Availability: This is the availability of the data stored in the database and the ability to replicate data for resilience.
Partitioning: Also referred to as scalability, is the ability to split data across multiple machines, taking advantage of multiple processors for scalability.
Traditionally, RDBMS databases are very good at Consistency and Availability, but fall short when it comes to partitioning. Hadoop is very good at Partitioning and Availability, but falls short when it comes to consistency. As such, Hadoop should be considered as an addition, rather than a replacement to your traditional RDBMS.
The reason that Hadoop is so strong in the partitioning and availability sections of the CAP theory is simple – it’s designed to run on very cheap and potentially old hardware, meaning that you can rapidly expand your cluster on a budget. As such, companies that collect endless amounts of data (like Facebook and Yahoo) utilize Hadoop as their database system of choice.
Hadoop is very good at behavioural data management. As an example, an online banking system will store user’s successful transactions, however it may also be useful to see how long the user spent on each page, where they moved their mouse and how they interacted with the system to assess usability and ultimately make improvements to the system.
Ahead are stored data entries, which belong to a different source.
* HCN(ads) on Ru(10-11): rev-vdW-DF2 nearest surface Ru distance from adsorbate C 2.13 Å, nearest surface Ru distance from adsorbate N 1.97 Å, d_C–H of the adsorbed species 1.10 Å, d_C–N of the adsorbed species 1.37 Å
* Ti-doped polar orthorhombic Hf₀.₅Zr₀.₅O₂ (Pca2₁) with Ti on 6.25% of cation sites, in-plane cell vectors of the polar phase's (111) plane scaled by -3% biaxial strain, own orientation of lowest energy, one special quasi-random Hf₁₅Zr₁₅Ti₂O₆₄ cell: r2SCAN (remark: not checked against measurements) pseudocubic lattice parameter, shortest axis 4.990 Å, middle pseudocubic lattice parameter 5.008 Å, maximum pseudocubic lattice parameter 5.187 Å
* tetragonal-phase (P4mm) BaTiO₃(001) with RuO₂-terminated SrRuO₃(001) top and bottom contacts shorted together, 17 cation planes thick, ending in BaO, cubic perovskite SrRuO3 strained to fit the film, abrupt single-domain model, with Pb in place of all the outermost cations at its top interface, polarized toward the top interface, at the interface that the polarization points away from: r²SCAN+rVV10 (remark: not checked against measurements) film–electrode spacing, measured from the outermost cations to the first electrode plane 2.07 Å, out-of-plane buckling of the electrode's atomic layer adjacent to the film 0.09 Å, Bader charge per unit area of the electrode half nearer the interface -1.11 e/nm², mean QTAIM charge of the outermost O atoms in the film -1.17 e, maximum height of the film's O atoms above its outermost cation plane 0.04 Å
* a 6-atom Ni cluster on bare tetragonal W2N(001), of the β-Mo2N type, unreacted with the surface: PBEsol (remark: the same calculation in r2SCAN+rVV10 missed its lab check; rests on an intact structure that is metastable against reacting with the surface; the surface is metastable, as it has a lower form; the flat form isn't level) energy of the heaped or upright form less the flat-lying form 2.22 eV
* the gas-phase oxidative addition Rh(MeCp) + H2 → RhH2(MeCp): ωB97X-D3(BJ) net charge on the Rh atom in reactant 1 by Hirshfeld partitioning 0.23 e, reactive hydrogen–hydrogen bond length in the second reactant 0.76 Å, second-reactant H–H Mayer bond order for the bond that reacts 1.00
* amorphous InGaZnO₄ quenched at 270 K/ps, Zn atom (bonded to 4 O at 1.93 to 2.08 Å), pristine, quenched model 4: r2SCAN (remark: such values missed their lab check; a learned potential made the glass) ⁶⁷Zn quadrupole coupling constant (C_Q) -18.6 MHz, quadrupolar asymmetry 0.28
* hydroxylated m-HfO₂(-111) (2.3 terminal OH and 2.3 μ-OH per nm²), band of the rock of CH3 bonded to Si (the lower in wavenumber of 2 such; one mode per cell) at the reacting site after the step O-H* + SiMe2(NMe2)2 → O-SiMe2(NMe2)* + HNMe2, simulation cell of 1.3 nm²: PBEsol (remark: not checked against measurements; the product may have lower forms; rough, from few k-points) integrated IR absorption intensity per cell, summed over both in-plane polarisations 1.4 km/mol
* clean Mo(110) surface, bis(acetylacetonato)dioxomolybdenum adsorbed on a full inhibitor layer of acetylacetone (enol) (bound by Hacac → C5H7O2* + ½ H2; 3.3 per nm²), supercell area of 1.54 nm²: rev-vdW-DF2//r²SCAN+rVV10 (remark: not checked against measurements) energy change on adsorption of the intact molecule (negative if bound) -0.77 eV
* hydroxylated wurtzite ZnO(0001) with 5.6 bridging OH/nm², reaction O-H* + Sn(OMe)4 → O-Sn(OMe)3* + MeOH (first ligand exchange), surface supercell of 1.08 nm²: RPBE//r²SCAN+rVV10 (remark: not checked against measurements; other bonds change too; the polar slab has an unscreened field) pre-reaction adsorption energy, negative when bound -0.97 eV
* Ge-doped polar orthorhombic ZrO₂ (Pca2₁) with Ge on 6.25% of cation sites, unstressed, one Zr₃₀Ge₂O₆₄ SQS, uniform polarization inversion, polar → tetragonal → reversed polar: r2SCAN (remark: not checked against measurements) polarisation switching barrier 17.3 meV per formula unit, ΔE between final and initial polarization states, E_final − E_initial, with dopants kept on their original sites 10.0 meV per formula unit, switched charge density along c divided by two (Ps) 40.7 μC/cm2
* reaction iPr-dad* → 2 CH3CH(CH3)NCH* on Ni(111), iPr-dad: 1,4-diisopropyl-1,4-diazabutadiene: rev-vdW-DF2 (remark: this method missed its lab check) activation energy from the adsorbed reactant 0.45 eV, saddle-point energy with respect to the gaseous reactant -2.21 eV
* clean TiN(100), reaction RuO4 → RuO2* + O* + O* (in which further bonds part too), 1.16 nm² slab cell, gas phase at 10 Pa: transition-state theory on rev-vdW-DF2//r²SCAN+rVV10 (remark: this method missed its lab check on sticking probabilities; a higher saddle may lie on the way; a structure isn't fully relaxed; other bonds change too) log10 of the reverse rate constant in s⁻¹ at 250 °C 4.5
* gaseous AlF2I, name: difluoroiodoaluminium: ωB97X-D3(BJ) net Hirshfeld charge on the Al atom 0.67 e, Hirshfeld atomic charge of each F -0.29 e, net Hirshfeld charge on the I atom -0.09 e
* amorphous In-Ga-Zn-O (In:Ga:Zn = 1:1:4), O atom (of a hydroxyl; neighbours Zn at 2.01 Å (which has 4 O), Zn at 2.02 Å (4 O), Zn at 2.17 Å (4 O); H at 0.974 Å; 0.97 Å from the defect) at an O vacancy holding two H (charge +2; as one H on metal and a hydroxyl; the missing O was bonded to 1 Ga and 2 Zn; nearest metals Ga at 1.8 Å, Zn at 1.9 Å, Zn at 2.9 Å, Ga at 3.3 Å and Zn at 3.4 Å): r2SCAN (remark: not checked against measurements; a learned potential made the glass; without the cell's charged background, about 0.2 eV higher per unit of positive charge; with the core hole its sign may differ) O 1s XPS binding energy shift (initial-state approximation) referenced to the mean of all O sites in the defect-free film 1.12 eV, O 1s binding energy shift in the initial-state approximation, relative to the same atom without the defect 1.48 eV
* gas-phase dissociative ionization e⁻ + n-C3F7OCH3 → CF3CF2CF2OCH2⁺ + H + 2 e⁻, parent molecule: heptafluoropropyl methyl ether: PBE0-D3(BJ)//ωB97X-D3(BJ) thermochemical threshold at 0 K 12.23 eV
* hydrogen interstitial (H_i) in a-In-Ga-Zn-O with In:Ga:Zn = 10:1:1, 177-atom model no. 1, EF = E_CBM, chemical potential from ½H₂: HSE06 (relaxed in HSE06) (remark: a learned potential made the glass; the activation energy is too high, to judge by measurements) E_form,min + E_mig (long-range), charge +1 -0.12 eV
* gas-phase elimination of an atomic bromine anion from WOBr₃⁻ to leave WOBr₂: ωB97M-V//ωB97X-D3(BJ) (remark: not checked against measurements; a ground state's spin is unsure) reaction energy for dissociation at 0 K 2.52 eV
* wurtzite AlN alloyed with Ca and Hf at 16.7% and 16.7% of the cation sites, respectively, (0001) film, biaxial strain ε = -2%, one quasi-random cation arrangement in an Al₃₂Ca₈Hf₈N₄₈ cell: r2SCAN (remark: the same calculation in r2SCAN+rVV10 missed its lab check) kt² 5.0 %
* the gas-phase reaction MoCl4(PMe3)2 + H2 → MoHCl3(PMe3)2 + HCl: ωB97M-V//PBE0-D3(BJ) (remark: not checked against measurements) 298 K reaction enthalpy 82.8 kJ/mol, Gibbs energy change on reaction at 298 K and 1 bar 77 kJ/mol, Gibbs energy change on reaction at 500 K and 1 bar 73 kJ/mol, Gibbs energy change on reaction at 700 K and 1 bar 70 kJ/mol
* atomic F adsorbed on bare W(110), coverage 0.88 per nm²: r²SCAN+rVV10 net Bader charge of the adsorbate -0.73 e, ΔΦ 0.03 eV, magnitude of the net Hirshfeld spin moment on the adsorbate 0.00 μB
* organosilicate glass (SiCOH) with CH2 as a quarter of its bridges (modelled as Si32C16O48H32), one Kr atom, at one cell's bottleneck, in a ring of 11 Si, 3 C and 8 O atoms, centred 0.95 Å from the nearest atom of the undisturbed glass, closest contact Kr to H 2.43 Å: r²SCAN+rVV10 (remark: not checked against measurements; the glass is a bond-switching model) permeation barrier (highest point on the lowest-barrier path through the glass, relative to the free gas) 1.59 eV, energy barrier for diffusion along the easiest path through the glass (highest point minus lowest-energy site) 1.89 eV, ΔZPE (permeation barrier) 0.02 eV
* boron nitride (F-43m), intrinsic-type stacking fault on the (111) plane, 2% in-plane biaxial compression, periodic images 48 Å apart: HSE06 on r²SCAN geometries (remark: not checked against measurements; a shift away from the gap comes only from the repetition) theoretical BGN -0.005 eV, valence band maximum relative to that of the perfect crystal 0.035 eV, E_CBM − E_CBM(perfect crystal) 0.040 eV
* the reaction CH2NCH* → CH2N* + CH* on Al-terminated θ-CuAl2(001): RPBE//rev-vdW-DF2 activation energy from the adsorbed reactant 1.50 eV
* Ni1 Sc2 (Fd-3m), relaxed using the r2SCAN functional: PBEsol G/A (ballistic) across (001) 0.104 ×10¹⁵ S/m², G/A (ballistic) across (110) 0.108 ×10¹⁵ S/m², G/A (ballistic) across (111) 0.109 ×10¹⁵ S/m²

In terms of Availability, Hadoop automatically creates 3 copies of the data it stores, across different machines. If one machine fails, the data is still available through the other 2 machines. Once that machine is replaced, it is automatically re-populated with data.
There are a number of components that are often implemented with Hadoop. These are outlined below:
HFDS (Hadoop Distributed File System)
Map Reduce – Processing API
Hive – query language
Pig – query language
One to note from the above is HBase, which is a NoSQL database solution, helping to make sense of data extracted from the large Hadoop data store. It uses wide column structure, which essentially means, the column will be as big as it needs to be and there is no requirement for a specific data structure.
Name: Bob Car: Toyota Colour: Red
Location: Slough House Number: 124 Car: Fiesta
As can be seen above, each record in the database does not necessarily have all the same data points.
There are three main categories of Hadoop Distributions. Firstly, there is the original, open source distribution provided by Apache. This particular distribution is developed rapidly and has an aggressive release schedule. It’s best practice to always remain a couple of versions behind the latest release to ensure that all bugs have been worked out before upgrading.
There are also commercial distributions. In the same way that Ubuntu builds their own layers on top of a standard Unix kernel, Cloudera, Horton Works and MapR build their own features and tools on top of the open source Hadoop distribution. These tools may include monitoring libraries).
Finally, we have cloud distributions which can be deployed on Amazon Web Services as an example. It is possible to deploy both commercial and open source Hadoop distributions to the cloud, however, some commercial distributions may not be supported by all cloud providers.
Hadoop is suited to:
Credit fraud detection
Behavioural analysis for UX